An advertisement for Fantaxy, which is presumed to be the property of Sandro Castro Arteaga, Fidel’s grandson, broadcast by the nightclub itself. (Facebook)

14ymedio bigger14ymedio, Yoani Sánchez, Havana, 16 December 2022 — It’s only been six years but it seems like a century. From then until now, the official discourse has been turned around, said and unsaid, confirmed and denied countless times. In 2016, an angry statement by the National Association of Small Farmers (Anap) slammed Washington’s proposal to buy directly from Cuban coffee growers. This December, however, an official almost begged for US support for the island’s private sector even if this is intended to “undermine the Revolution.”

In the time between that rejection and this request, our country sank into one of the deepest economic crises in its history. National coffers were emptied, and the interest of the international press and big companies turned the other way while hundreds of thousands of Cubans packed their bags to escape this failed system. This disaster could be due to the change of course in official oratory. Perhaps biting the dust of the popular protests of last year and not being able to sustain the expenses of its political police or its extensive internal propaganda have also taken the wind out of the sails of the regime.

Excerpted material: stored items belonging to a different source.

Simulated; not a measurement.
{"formula": "LiInCr4O8", "space_group": "F-43m", "property": "a calculation that gave no result", "of": {"calculation": "magnetocrystalline anisotropy", "settings": {"functional": "r2SCAN", "self-consistent": false}}, "method": {"name": "magnetocrystalline anisotropy, for the crystal as relaxed in r²SCAN+U (U = 1 eV on Cr)", "program": "dft"}, "notes": ["The remaining notes are on the crystal's structure and ground state.", "In our tests on oxides, the gap in r²SCAN with a U missed measured ones by 0.5 eV on average, and was about as often too wide as too narrow.", "r²SCAN+U can choose the wrong magnetic order, or give one to a crystal that really has none."], "caution": "The crystal's structure or ground state is in some doubt; see the notes after the results.", "structure": {"cell": {"a": 8.432}, "sites": [["Li", "4a", 0, 0, 0], ["In", "4c", 0.25, 0.25, 0.25], ["Cr", "16e", 0.6285, 0.6285, 0.6285], ["O", "16e", 0.3896, 0.3896, 0.3896], ["O", "16e", 0.8623, 0.8623, 0.8623]], "relaxed_in": "r²SCAN+U (U = 1 eV on Cr)", "starting_structure": "a calculated one, made by putting other elements into a structure from the Materials Project or the Crystallography Open Database and relaxing it with the learned potential PET-OMat"}, "ground_state": {"method": "r²SCAN+U", "program": "dft", "energy_above_hull_meV_per_atom": 0, "magnetic_order": "antiferromagnetic"}, "notes_on_the_results": {"notes": ["The anisotropy is not settled, since the spins' response to spin–orbit coupling comes out unstable. An unstable response may be the method's fault, or the calculated collinear order may be no minimum.", "The remaining notes are on the crystal's structure and ground state.", "In its magnetic order, a distortion strains the crystal by up to 0.5% and shifts atoms by up to 0.02 Å, which is averaged out in the structure that is given."]}, "run_times": {"this_calculation": ["r²SCAN single point with force-theorem magnetic anisotropy, stopped by an error, 3 runs (28 atoms, 32 k-points, spin-polarised): 32 s to 1.8 min each on 16 vCPUs, summing to 3.5 min."]}}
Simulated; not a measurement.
{"formula": "Sr4ScV3O12", "space_group": "I4/mmm", "property": "a calculation that gave no result", "of": {"calculation": "magnetocrystalline anisotropy", "settings": {"functional": "r2SCAN", "self-consistent": false}}, "method": {"name": "magnetocrystalline anisotropy, for the crystal as relaxed in r²SCAN+U (U = 1 eV on V)", "program": "dft"}, "notes": ["The remaining notes are on the crystal's structure and ground state.", "r²SCAN+U can choose the wrong magnetic order, or give one to a crystal that really has none.", "A U can give moments to a compound with one d electron that really has none, as it does the metal SrVO₃, and VO₂, whose ions really pair.", "With a U, an order of the d orbitals can distort a crystal far more than it really does."], "caution": "The crystal's structure or ground state is in some doubt; see the notes after the results.", "structure": {"cell": {"a": 7.761, "c": 7.868}, "sites": [["Sr", "8f", 0.25, 0.25, 0.25], ["Sc", "2a", 0, 0, 0], ["V", "2b", 0, 0, 0.5], ["V", "4c", 0, 0.5, 0], ["O", "4d", 0, 0.5, 0.25], ["O", "4e", 0, 0, 0.261], ["O", "8i", 0.2639, 0, 0], ["O", "8j", 0.2573, 0.5, 0]], "relaxed_in": "r²SCAN+U (U = 1 eV on V)", "starting_structure": "a calculated one from the Alexandria database"}, "ground_state": {"method": "r²SCAN+U", "program": "dft", "energy_above_hull_meV_per_atom": 35, "magnetic_order": "ferromagnetic", "kind_of_order_is_decided_in_this_method": false}, "notes_on_the_results": {"notes": ["The anisotropy is not settled, since r²SCAN loses the gap that the crystal has in its ground state; and since the spins' response to spin–orbit coupling could not be solved in second variation. The finest k-mesh has 216 points, with a smearing of 0.1 eV.", "The remaining notes are on the crystal's structure and ground state.", "The crystal's relaxation began in space group Im-3m with 20 atoms in the primitive cell, and didn't keep that symmetry.", "The magnetic order is undecided, since the lowest states are too close to rank with confidence.", "The gap depends on the order: in r²SCAN+U and on the same k-points, another state, with opposed spins and no net moment, has a gap that is 0.24 eV wider."]}, "run_times": {"this_calculation": ["r²SCAN single point with force-theorem magnetic anisotropy, stopped by an error (20 atoms, 4×4×4 k-mesh, spin-polarised): 36 s on 16 vCPUs (Intel Xeon).", "r²SCAN single point (20 atoms, 4×4×4 k-mesh, spin-polarised): 46 s on 4 vCPUs (Intel Xeon).", "r²SCAN single point (20 atoms, 6×6×6 k-mesh, spin-polarised): 42 s on 16 vCPUs (Intel Xeon).", "pymatgen, Ewald sums of magnetic dipoles: 1 s on 4 vCPUs (Intel Xeon).", "Together these used 24 vCPU-minutes."]}}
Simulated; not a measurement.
{"formula": "Fe5Co6Ir", "space_group": "Cmmm", "property": "magnetic ground state among collinear orders", "method": {"name": "r²SCAN", "program": "dft", "known_error": "On metals of V to Ni other than oxides and halides in our tests, it told rightly whether a magnet has a net moment or is an antiferromagnet in 82 of 96, made strong magnets' net moments 14% too large on average, and gave moments to 13 of 22 that have no magnetic order. Its competing phases and elements may have used any of our builds. Put on one zero, their energies agreed within 0.13 meV per atom in nine of ten, but about one magnetic run in fifty ended in another state."}, "notes": ["The moments are spins alone, and a site's is that within a sphere whose radius is about 0.4 of its atom's shortest bond.", "A label such as Fe1 counts that element's sites, in the structure's order.", "The values with spin–orbit coupling rest on a further run, with no atom moved and the spins started along c. All the others leave it out.", "Moments that are too large can reverse the polarisation's sign, as they do in iron.", "r²SCAN puts the magnetic metals Cr, Fe and Co too low in energy beside many of their compounds, so one that has been made can seem unstable, most of all where that element is among its competing phases.", "In our tests r²SCAN made most magnetic metals' net moments too large, a few by over half. A weak moment can be several times too large, and even a large one may not be real.", "The magnetic orders were compared without spin–orbit coupling, which is strong on Ir, and can change which is lowest."], "caution": "Some of these results are doubtful; see the notes after them.", "structure": {"cell": {"a": 4.035, "b": 12.123, "c": 5.751}, "sites": [["Fe", "2a", 0, 0, 0], ["Fe", "4i", 0, 0.333, 0], ["Fe", "4j", 0, 0.3354, 0.5], ["Co", "4l", 0, 0.5, 0.2385], ["Co", "8n", 0, 0.1696, 0.2465], ["Ir", "2d", 0, 0, 0.5]], "relaxed_in": "r²SCAN", "starting_structure": "a calculated one from the Alexandria database"}, "values": {"magnetic_order": "ferromagnetic", "kind_of_order_is_decided_in_this_method": true, "net_moment_μB_per_formula_unit": 26.9, "magnetisation_T": 2.23, "site_moments_μB": {"Fe1": 3.06, "Fe2": 3.05, "Fe3": 3.12, "Co1": 2.01, "Co2": 1.98, "Ir": 0.82}, "spin_polarisation_at_fermi_level_percent": -55, "with_spin_orbit": {"sizes_of_spin_moments_μB": {"Fe": 3.07, "Co": 1.99, "Ir": 0.82}, "net_spin_moment_μB_per_formula_unit": 26.82}, "without_it_on_the_same_k_points": {"sizes_of_spin_moments_μB": {"Fe": 3.07, "Co": 1.99, "Ir": 0.84}, "net_spin_moment_μB_per_formula_unit": 26.86}, "list_of_orders": [{"order": "parallel spins", "energy_meV_per_magnetic_atom": 0}, {"order": "spins opposed in none of the Co2–Fe2 pairs at 2.44 Å, all of the Co1–Fe1 pairs at 2.44 Å, none of the Co1–Fe2 pairs at 2.45 Å and none of the Co2–Fe3 pairs at 2.49 Å", "energy_meV_per_magnetic_atom": 167}, {"order": "spins opposed in all of the Co2–Fe2 pairs at 2.44 Å, none of the Co1–Fe1 pairs at 2.44 Å, none of the Co1–Fe2 pairs at 2.45 Å and 1/3 of the Co2–Fe3 pairs at 2.49 Å", "energy_meV_per_magnetic_atom": 204}]}, "ground_state": {"method": "r²SCAN", "program": "dft", "energy_above_hull_meV_per_atom": 18}, "notes_on_the_results": {"notes": ["By their coarse meshes of k-points, the list's energies can be several meV off.", "The polarisation is averaged over about 0.1 eV, and is negative since it favours the minority spin.", "This is the lowest state found from 36 collinear starts. The list's distances and energies, per Fe or Co atom, are from rougher runs with fewer k-points, on the structure relaxed from parallel spins. With the two compared states relaxed and with the full k-points, the best other state lies 154 meV per Fe or Co atom higher. The list leaves out further states, from +216 up."]}}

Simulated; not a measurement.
{"formula": "Sc2Rh5InSi2", "space_group": "P4/mbm", "property": "electric field gradients and quadrupole couplings", "method": {"name": "r²SCAN", "program": "dft", "known_error": "In our tests on 74 crystals, 83 quadrupole couplings of various elements lay typically 10% from the measured ones, and within 25% four times in five, though small ones can be far off."}, "notes": ["The gradients are for atoms at rest. Vzz is the tensor's principal value of largest size. A coupling is the size of eQVzz/h, for the isotope's tabulated quadrupole moment Q (Stone, IAEA, INDC(NDS)-0833, 2021). A site's number counts its element's sites in the structure's order.", "Spin–orbit coupling is left out, which can move the gradients at and beside In. In our tests it moved some heavy elements' by next to nothing, and Bi's in Bi₂Se₃ by over half."], "caution": "Some of these results are doubtful; see the notes after them.", "values": {"sites": {"Sc": {"Vzz_1e21_V_per_m2": -1.76, "asymmetry": 0.73, "isotope": "45Sc", "quadrupole_coupling_size_MHz": 9.38, "highest_NQR_line_MHz": 1.9}, "Rh1": {"Vzz_1e21_V_per_m2": 4.23, "asymmetry": 0.37}, "Rh2": {"Vzz_1e21_V_per_m2": 3.91, "asymmetry": 0.19}, "In": {"Vzz_1e21_V_per_m2": 2.19, "asymmetry": 0.0, "Vzz_axis": "along c", "isotope": "115In", "quadrupole_coupling_size_MHz": 40.9, "highest_NQR_line_MHz": 6.81}, "Si": {"Vzz_1e21_V_per_m2": -2.11, "asymmetry": 0.39}}}, "structure": {"cell": {"a": 9.497, "c": 3.454}, "sites": [["Sc", "4g", 0.1738, 0.6738, 0], ["Rh", "2c", 0, 0.5, 0.5], ["Rh", "8j", 0.0718, 0.2148, 0.5], ["In", "2a", 0, 0, 0], ["Si", "4g", 0.3755, 0.8755, 0]], "relaxed_in": "r²SCAN", "starting_structure": "a calculated one from the Alexandria database"}, "ground_state": {"method": "r²SCAN", "program": "dft", "energy_above_hull_meV_per_atom": 4, "magnetic_order": "none"}, "notes_on_the_results": {"notes": ["By Löwdin's projections, In's p orbital along the axis of Vzz holds 0.73 electrons, and the two across it 0.83 each on average. These counts move charge from anions to cations, so they compare only between sites with like neighbours, and to about 0.03 electron. In our tests an imbalance of under 0.2 electron followed the gradient poorly.", "At Sc, Rh1, Rh2 and Si, a coarser mesh of k-points may change the gradient by up to a quarter, or by 0.04 × 10²¹ V/m² where it is small."]}, "run_times": {"this_property": ["r²SCAN single point with electric field gradients, 2 runs (20 atoms): 13 s (288 k-points) and 15 s (576 k-points) on 16 vCPUs (AMD EPYC).", "r²SCAN single point (20 atoms, 288 k-points): 12 s on 16 vCPUs (AMD EPYC).", "Together these used 11 vCPU-minutes."]}}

However, the announcement that the Cuban authorities could accept agreements and funds destined for the island’s entrepreneurs – even if these do not benefit the ailing socialist state company or official institutions – points to something more than the current poor state of the economy. In six years, which seems a short time but is one that an authoritarian system that controls every inch of our lives can take advantage of very well, businesses with little transparency and obscure owners have been built that target the families in power or their “blessed” figureheads.

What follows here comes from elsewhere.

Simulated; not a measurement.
{"formula": "HfVTe4", "space_group": "P2/m", "property": "electric field gradients and quadrupole couplings", "method": {"name": "r²SCAN+rVV10", "program": "dft", "known_error": "In our tests on 74 crystals, none a known magnet or with a U, 83 quadrupole couplings lay typically 10% from the measured ones, but small ones can be far off, and in four salts with nearly degenerate d orbitals Fe's Mössbauer splittings were mostly 1.6 to 3 times too large."}, "notes": ["The gradients are for atoms at rest. Vzz is the tensor's principal value of largest size. A coupling is the size of eQVzz/h, for the isotope's tabulated quadrupole moment Q (Stone, IAEA, INDC(NDS)-0833, 2021). A site's number counts its element's sites in the structure's order.", "Spin–orbit coupling is left out, which can move the gradients at and beside Hf and Te. In our tests it moved some heavy elements' by next to nothing, and Bi's in Bi₂Se₃ by over half.", "The gradients are those of the magnetic state, whose order, uneven filling of the orbitals or slight distortion can give a site a gradient or an asymmetry that the structure's symmetry forbids. Where it makes a site's atoms differ, the largest is given. An NQR line leaves out the hyperfine field of that order, which would split it.", "The remaining notes are on the crystal's structure and ground state.", "r²SCAN+rVV10 can give a metal moments that are too large, or that the real one lacks, and can choose the wrong order."], "caution": "Some of these results are doubtful; see the notes after them.", "structure": {"cell": {"a": 6.67, "b": 3.813, "c": 6.641, "beta": 90.1}, "sites": [["Hf", "1a", 0, 0, 0], ["V", "1e", 0.5, 0.5, 0], ["Te", "2m", 0.3444, 0, 0.7459], ["Te", "2n", 0.1754, 0.5, 0.2656]], "relaxed_in": "r²SCAN+rVV10", "starting_structure": "a calculated one, made by putting other elements into a structure from the Materials Project or the Crystallography Open Database and relaxing it with the learned potential PET-OMat"}, "values": {"sites": {"Hf": {"Vzz_1e21_V_per_m2": -12.1, "asymmetry": 0.37, "isotope": "177Hf", "quadrupole_coupling_size_MHz": 985, "highest_NQR_line_MHz": 208}, "V": {"Vzz_1e21_V_per_m2": 3.45, "asymmetry": 0.99, "isotope": "51V", "quadrupole_coupling_size_MHz": 4.34, "highest_NQR_line_MHz": 0.832}, "Te1": {"Vzz_1e21_V_per_m2": -8.38, "asymmetry": 0.61}, "Te2": {"Vzz_1e21_V_per_m2": 9.1, "asymmetry": 0.81}}}, "ground_state": {"method": "r²SCAN+rVV10", "program": "dft", "energy_above_hull_meV_per_atom": 66, "magnetic_order": "ferromagnetic"}, "notes_on_the_results": {"notes": ["By Löwdin's projections, V's d orbitals hold 3.83 electrons, and dxy + dx²−y² − (dxz + dyz)/2 − dz² is +0.20, with z along the axis of Vzz. These counts move charge from anions to cations, so they compare only between sites with like neighbours, and to about 0.03 electron. A positive imbalance makes Vzz more positive, but uneven p orbitals, which aren't counted, often outweigh it.", "At Hf, Te1 and Te2, a coarser mesh of k-points may change the gradient by up to a quarter, or by 0.04 × 10²¹ V/m² where it is small.", "Where the asymmetry is near 1, Vzz's sign and axis say little."]}, "run_times": {"this_property": ["r²SCAN+rVV10 single point with electric field gradients, 2 runs (6 atoms, spin-polarised): 72 s (1,078 k-points) and 2.0 min (2,268 k-points) on 16 vCPUs (AMD EPYC).", "r²SCAN+rVV10 single point (6 atoms, 512 k-points, spin-polarised): 42 s on 16 vCPUs (AMD EPYC).", "Together these used 63 vCPU-minutes."]}}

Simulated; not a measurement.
{"formula": "Mn2CuAu6", "space_group": "P4_2/mnm", "property": "magnetic ground state among collinear orders", "method": {"name": "r²SCAN", "program": "dft", "known_error": "On metals of V to Ni other than oxides and halides in our tests, it told rightly whether a magnet has a net moment or is an antiferromagnet in 82 of 96, made strong magnets' net moments 14% too large on average, and gave moments to 13 of 22 that have no magnetic order. Its competing phases and elements may have used any of our builds. Put on one zero, their energies agreed within 0.13 meV per atom in nine of ten, but about one magnetic run in fifty ended in another state."}, "notes": ["The moments are spins alone, and a site's is that within a sphere whose radius is about 0.4 of its atom's shortest bond.", "A label such as Au1 counts that element's sites, in the structure's order.", "The values with spin–orbit coupling rest on a further run, with no atom moved and the spins started along c. All the others leave it out.", "Moments that are too large can reverse the polarisation's sign, as they do in iron.", "In our tests r²SCAN made most magnetic metals' net moments too large, a few by over half. A weak moment can be several times too large, and even a large one may not be real."], "caution": "Some of these results are doubtful; see the notes after them.", "structure": {"cell": {"a": 8.507, "c": 4.058}, "sites": [["Mn", "4f", 0.321, 0.321, 0], ["Cu", "2a", 0, 0, 0], ["Au", "4g", 0.354, 0.646, 0], ["Au", "8i", 0.0121, 0.6763, 0]], "relaxed_in": "r²SCAN", "starting_structure": "a calculated one from the Alexandria database"}, "values": {"magnetic_order": "ferromagnetic", "kind_of_order_is_decided_in_this_method": false, "net_moment_μB_per_formula_unit": 8.68, "magnetisation_T": 0.69, "site_moments_μB": {"Mn": 4.21, "Au1": 0.05, "Au2": 0.03}, "spin_polarisation_at_fermi_level_percent": -3, "with_spin_orbit": {"sizes_of_spin_moments_μB": {"Mn": 4.22}, "net_spin_moment_μB_per_formula_unit": 8.85}, "without_it_on_the_same_k_points": {"sizes_of_spin_moments_μB": {"Mn": 4.23}, "net_spin_moment_μB_per_formula_unit": 8.89}, "list_of_orders": [{"order": "parallel spins", "energy_meV_per_magnetic_atom": 0}, {"order": "spins opposed in none of the Mn–Mn pairs at 4.06 Å, all at 4.31 Å, half at 4.87 Å and none at 6.25 Å", "energy_meV_per_magnetic_atom": 8.4}, {"order": "spins opposed in all of the Mn–Mn pairs at 4.06 Å, none at 4.31 Å, half at 4.87 Å and all at 6.25 Å", "energy_meV_per_magnetic_atom": 32}, {"order": "spins opposed in half of the Mn–Mn pairs at 4.06 Å, 1/4 at 4.31 Å, 1/4 at 4.87 Å and 1/4 at 6.25 Å", "energy_meV_per_magnetic_atom": 36}]}, "ground_state": {"method": "r²SCAN", "program": "dft", "energy_above_hull_meV_per_atom": 10}, "notes_on_the_results": {"notes": ["By their coarse meshes of k-points, the list's energies can be several meV off.", "The polarisation is averaged over about 0.1 eV, and is negative since it favours the minority spin.", "The magnetic order is undecided, since the lowest states are too close to rank with confidence. One of them has opposed spins and no net moment, and the values are for another.", "This is the lowest state found from 12 collinear starts. The list's distances and energies, per Mn, are from rougher runs with fewer k-points, on the structure relaxed from parallel spins. With the two compared states relaxed and with the full k-points, the best other state lies 3.1 meV per Mn higher. The list leaves out further states, from +43 up."]}}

How many of those enterprises that today dominate the captive Cuban market lack a blood or obedience bond with the small group of nonagenarians that controls this Island? They have plenty of time to sweep away those who did not want to yield, to push into exile or bankrupt local businessmen who did not abide by their impositions, and create an entrepreneurial laboratory class: ready to receive the resources that arrive from abroad with full hands and pay the bribe of survival. A bribe that enters with money and silence.

Now, having created the theme park for MSMEs* that are favorable to or linked to the olive green hierarchs, they feel now is time to raise the flag for US support. For the poor coffee growers in the eastern part of Cuba, impoverished and with production in the basement, this moment has come late. But to the bars with imported whiskey run by ‘father’s sons’, and the ‘prop’ estates managed by town informers and those that bring in foreign visitors, this announcement is music to their ears.

There will always be some official who explains the change, makes use of some argument and tries to divert the gaze. As it once appropriated the concepts of human rights, democracy and freedom, the pro-government oratory has just carried out the hijacking of the term “private sector.”

*Translator’s note: Micro, small and medium-sized enterprises.